After leaving government in 1993, Scowcroft headed the Washington-based Scowcroft Group, a consulting firm for international businesses, and was chair of an advisory board that made policy recommendations to George W Bush.
Nevertheless, he was among the few prominent Republicans who challenged Bush in 2002 as the administration made its case to go to war in Iraq. The Iraq War, he told The New York Times in 2007, had undermined faith in America. “Historically, the world has always given us the benefit of the doubt because it believed we meant well,” Scowcroft said. “It no longer does. It is easy to lose trust, but it takes a lot of work to gain it. Can the sense of confidence in us be restored? Sure. But not easily.”

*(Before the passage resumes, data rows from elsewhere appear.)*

orthorhombic antimony sulfide by r2SCAN+D4 -> average volume per atom 24.9 Å^3/atom [measured: volume = 24.37 Å³/atom (diffraction)]
cuprite (copper(I) oxide), ε_[111] = +1.5%, uniaxial by N12 -> average volume per atom 12.8 Å^3/atom [measured: unstrained Cu2O (Pn-3m): volume = 12.97 Å³/atom (diffraction)]
NaAlSe2 (space group C2/c, monoclinic), (001) in-plane biaxial strain of -1.6% by DFT-PBEsol -> average volume per atom 23.5 Å^3/atom
AgCuIn2S4 (space group I-4) by DFT (r2SCAN) -> average volume per atom 22.8 Å^3/atom
Ti3VGa2N2 (space group P3m1, trigonal) by DFT-PBEsol -> average volume per atom 12.3 Å^3/atom
In2Cu (space group C2/c, monoclinic) by DFT-PBEsol -> average volume per atom 19.7 Å^3/atom
Hg3As2BrCl (space group P1, triclinic) by r2SCAN+D3(BJ)-ATM+SOC -> average volume per atom 29.5 Å^3/atom
Cs2CuAuI6 (space group I4/mmm, tetragonal) by DFT (r2SCAN) -> average volume per atom 41.3 Å^3/atom
Sr4Cu2N (space group I4/mmm, tetragonal) by DFT-PBEsol -> average volume per atom 28.3 Å^3/atom
Mg2Pd3Zn (space group P4/mmm, tetragonal) by hybrid DFT (HSE06) -> average volume per atom 15.2 Å^3/atom
L21 TaFe2Al, pressurized to 8 GPa by EAM (force field) -> average volume per atom 12.9 Å^3/atom
BaRhCu2 (space group R-3m, rhombohedral) by DFT (LDA) -> average volume per atom 20.4 Å^3/atom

## Si (silicon) in Fd-3m, cubic, substitutional Ge on the Si site at the 30° Shockley partial dislocation, Burgers vector 1/6⟨112⟩, line along ⟨110⟩, glide plane (111), core structure: glide set, with its core atoms paired along the line, one defect per 15.4 Å of line
r2SCAN meta-GGA results
Ge nearest-neighbour distance at the dislocation core (q = 0): 2.37 Å
Löwdin Q(Ge), core site, charge state 0: -0.08 e
distance of the lowest-energy site from the dislocation core centre, charge state 0: 3.3 Å
excess Voronoi cell volume in the defect-free core at its preferred segregation site (charge state 0): 3.7 %

## Zr (zirconium) in P63/mmc, hexagonal, germanium on a zirconium site at an I2-type (0001) stacking fault
r2SCAN meta-GGA results
nearest-neighbour distance of Ge at the site closest to the fault plane: 3.084 Å
shortest interatomic distance to Ge at a site far from the fault: 3.083 Å
relaxation volume at a bulk-like site far from the fault plane: -12.2 Å3

## Ge dissolved interstitially in a-SiCN:H with 39% H, defect charge 0, energetically preferred site of each cell, arithmetic mean over cells
r2SCAN meta-GGA results
remark: this method missed its lab check; the glass is a bond-switching model
d_min(Ge–X), X = any neighbouring atom: 1.77 Å

## added Ge atom in a-Si3N4, defect charge +4, energetically preferred site of each cell, arithmetic mean over cells
r2SCAN meta-GGA results
remark: this method missed its lab check; a learned potential made the glass; the guest binds to a flaw of the glass in some cells
d_min(Ge–X), X = any neighbouring atom: 1.80 Å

Computed values

We ran GGA-PBEsol on ZnAgMg6 [#139] and found that its lowest zone-centre optic mode frequency (negative when imaginary) is 59.09 cm⁻¹, its basal-plane ρ_e-ph at room temperature is 6.428 μΩ-cm, its phonon-induced electrical resistivity in the c direction at room temperature is 6.753 μΩ-cm, its electron-phonon coupling parameter is 0.358 and its electron mean free path at room temperature is 15.11 nm.
When TaCr2Mn [F-43m] is calculated with HSE, the lowest zone-centre optic mode frequency (negative when imaginary) is 208.9 cm⁻¹.
We ran PET-OMAD-S+D3(BJ) (machine-learned potential) on ZrSiC2 [#186] and found that its lowest zone-centre optic mode frequency (negative when imaginary) is 57.04 cm⁻¹.
We ran HSE06+D3(BJ) on SeO2 (selenium(IV) oxide) [#15] (remark: doubtful: it relaxed to a cell whose proportions differ from the given one's by over 8%) and found that its lowest zone-centre optic mode frequency (negative when imaginary) is 122.8 cm⁻¹.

Obama liked Scowcroft and his restrained foreign policy, Jeffrey Goldberg noted in The Atlantic in 2016. “Obama, unlike liberal interventionists, is an admirer of the foreign-policy realism of President George HW Bush and, in particular, of Bush’s national security adviser, Brent Scowcroft,” he wrote. “As Obama was writing his campaign manifesto, The Audacity of Hope, in 2006, Susan Rice, then an informal adviser, felt it necessary to remind him to include at least one line of praise for the foreign policy of President Bill Clinton, to partially balance the praise he showered on Bush and Scowcroft.”
Hillary endorsement
Long after his retirement, Scowcroft remained a pillar of the Republican national security establishment. In the run-up to the 2016 presidential election, he joined more than 120 other Republican foreign policy veterans who crossed party lines and endorsed Hillary Clinton. Scowcroft said she possessed “truly unique experience and perspective” to “lead our country at this critical time.” He did not mention Donald Trump in his endorsement.

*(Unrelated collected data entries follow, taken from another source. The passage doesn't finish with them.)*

DFT results

Within r²SCAN, a neutral Zn monovacancy (V(Zn)) in CsCl-type ErZn (Zn-rich) is found to have a formation energy before geometry optimization of 1.50 eV.
Within r²SCAN, a neutral Sc monovacancy (V(Sc)) in ZnSc4N2S (#187) (site 2g at 0 0 0.36, Sc-rich) is found to have a formation energy before geometry optimization of 4.38 eV and a change in total magnetic moment of 0.0 μB.
Within r²SCAN, a neutral Si vacancy in YPd2Si2 (I4/mmm) (Si-rich) is found to have a formation energy before geometry optimization of 2.38 eV and a change in total magnetic moment of 0.0 μB.
A neutral S monovacancy (V(S)) in Mg2HgS3 (#43) (site 16b at 0.01 0.08 0.88, S-rich) was studied in r²SCAN, where its formation energy before geometry optimization equals 3.60 eV and its change in total magnetic moment equals 0.0 μB.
Within r2SCAN, Sc3Rh2Ag (P4/mmm) is found to have a plasma frequency ω$_p$ of 4.75 eV, an rms band velocity at the Fermi level of 5.60 ×10⁵ m/s, a ρ$_{0λ}$ product of 12.8 ×10⁻¹⁶ Ω m², a lowest free-carrier plasma energy of 4.50 eV, a ħω_p (max) of 5.22 eV and a resistivity scaling figure of merit ρλ for the best axis of 11.4 ×10⁻¹⁶ Ω m².

CuH3O7STb (Pnma, No. 62) was studied in r2SCAN, where its site-projected moment m(Cu), neglecting 4f moments equals 0.70 μB.

Ta$_3$Nb$_2$Ru (Imma) was studied in r2SCAN, where its DOS at the Fermi level (SOC included) equals 0.77 per eV per atom and its cohesion energy calculated with SO coupling equals 7.11 eV/atom.

C6H6CuN5 (Pmmn) was studied in r2SCAN+rVV10 shifted to the HSE06 gap, where its energy at which direct absorption first reaches 1 per micrometre equals 5.04 eV, its calculated onset energy in excess of the band gap E$_g$ equals 0.22 eV, its energy at which direct absorption first reaches 10 per micrometre equals 5.15 eV, its absorption coefficient at 589 nm from direct transitions equals 0.00 per μm and its η$_{max}$ of an ideal 0.5 μm thick solar cell (direct transitions only) equals 0.0 %.

Sr$_3$LaV$_3$O$_{12}$ (Cm) was studied in r2SCAN, where its hole eff. mass (b direction) equals 2.8 m0 and its hole effective mass at 21° from [101] equals 27 m0.

Within r2SCAN, Y$_2$AuGa$_2$ (C2/m) is found to have a first-neighbor distance r(Au–Ga) of 2.58 Å, a nearest-neighbour Ga–Ga distance of 2.58 Å and a first-neighbor distance r(Y–Ga) of 3.05 Å.

Within r2SCAN+rVV10 shifted to the HSE06 gap, Cs2P3 (Fddd) is found to have a n(0) of 2.45, a clamped-ion dielectric permittivity ε(∞) of 5.99, a refractive index at a wavelength of 589 nm of 3.28, a birefringence in the long-wavelength limit of 0.555, a Δn(589 nm) of 2.104 and an energy at which direct absorption first reaches 1 per micrometre of 1.90 eV.

Within r2SCAN shifted to the HSE06 gap, Na$_3$PaO$_4$ (Fmmm) is found to have a refractive index at 589 nm for light polarized along a of 1.75, a n$_b$(589 nm) of 1.86 and a n (E ∥ c, λ = 589 nm) of 1.79.

CrRuIr6 (P4/mmm) was studied in r2SCAN, where its mean atoms-in-molecules (AIM) basin volume for Cr equals 8.8 Å3, its mean atoms-in-molecules (AIM) basin volume for Ru equals 12.4 Å3 and its mean atoms-in-molecules (AIM) basin volume for Ir equals 15.0 Å3.

Cs$_3$K$_2$AuBi$_2$ (R$\bar{3}$m) was studied in r2SCAN shifted to the HSE06 gap+SOC, where its n(0) equals 2.82, its clamped-ion dielectric permittivity ε(∞) equals 7.95, its refractive index at a wavelength of 589 nm equals 3.40, its birefringence in the long-wavelength limit equals 0.602, its Δn(589 nm) equals 0.943 and its energy at which direct absorption first reaches 1 per micrometre equals 1.25 eV.

chrysene (C$_{18}$H$_{12}$) was studied in r2SCAN+rVV10, where its ΔH$_f$ equals 0.01 eV/atom. When C18H12 (C2/c) is measured, the formation enthalpy is 145 kJ/mol (298.15 K, combustion calorimetry).

Within r2SCAN+rVV10, Ag$_2$GeTeS$_2$ (Imm2) is found to have a VB1–VB2 splitting of 0.33 eV.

But days after Trump’s election, the frail and ailing Scowcroft made an emotional appeal at an off-the-record Washington luncheon in his honour, calling on fellow Republicans, and Democrats, to put country above political party and accept posts in the incoming Trump administration, if asked to do so — even though, by some accounts, he remained concerned that Trump was ill-prepared and unsuited for the presidency.

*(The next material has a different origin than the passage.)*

Calculations on the reaction Si-H + HBr → Si-Br + H2 of one molecule with one Si-H bond in a-SiCN:H with 39 at.% H (modeled as Si₃₆N₂₂C₂₈H₅₄) (at one 1.5 Å bond picked as typical, with the attacked Si bonded to 1 H, 1 N and 2 C, and the leaving H to 1 Si) with r2SCAN+rVV10 (remark: not checked against measurements; the glass is a bond-switching model) yield an energy of the molecule beside the bond before it reacts (relative to the free gas and the empty glass) of -0.50 eV.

First-principles data

- gaseous HfCpCl, name: chloro(cyclopentadienyl)hafnium: PBE0-D3(BJ)//ωB97X-D3(BJ) (remark: not checked against measurements; a ground state's spin is unsure) ionization energy without geometry relaxation 6.72 eV, adiabatic ionization energy 6.43 eV, EA_v 0.59 eV, EA_adiab 0.62 eV
- gaseous ZnClBr, name: bromochlorozinc: r2SCAN-D4//ωB97X-D3(BJ) (remark: this method's mean absolute error is over its lab check's limit) ionization energy without geometry relaxation 10.61 eV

“He needs you; your country needs you,” one attendee said, characterising Scowcroft’s message. His appeal for public service was a classic reminder of a less partisan age, when presidents often reached out to experienced talent, regardless of party loyalties.
Brent Scowcroft was born March 19th, 1925, in Ogden, Utah, the son of James and Lucile (Ballantyne) Scowcroft. He graduated from the US military academy at West Point in 1947, joined the air force and envisioned life as a fighter pilot. But on January 6th, 1949, his P-51 Mustang developed engine trouble after taking off from Grenier army air field in New Hampshire and crash-landed. His injuries were not critical, but he assumed he would never fly again and considered other military career options.
Scowcroft earned a master’s degree in international relations from Columbia University in 1953. He taught Russian history for four years at West Point, studied Slavic languages at Georgetown University in 1958 and, from 1959 to 1961, used his Serbo-Croatian skills as an assistant air attaché at the US Embassy in Belgrade, Yugoslavia. In 1962-63, he taught political science at the Air Force Academy in Colorado.
He then joined the air force planning division in Washington, and in 1967 earned a doctorate in international relations at Columbia. Starting in 1968, he held various Pentagon posts. In 1972, by then a general, he became a military aide to Nixon.
In 1951, he married the former Marian Horner. She died in 1995. He is survived by their daughter, Karen Scowcroft, and a granddaughter.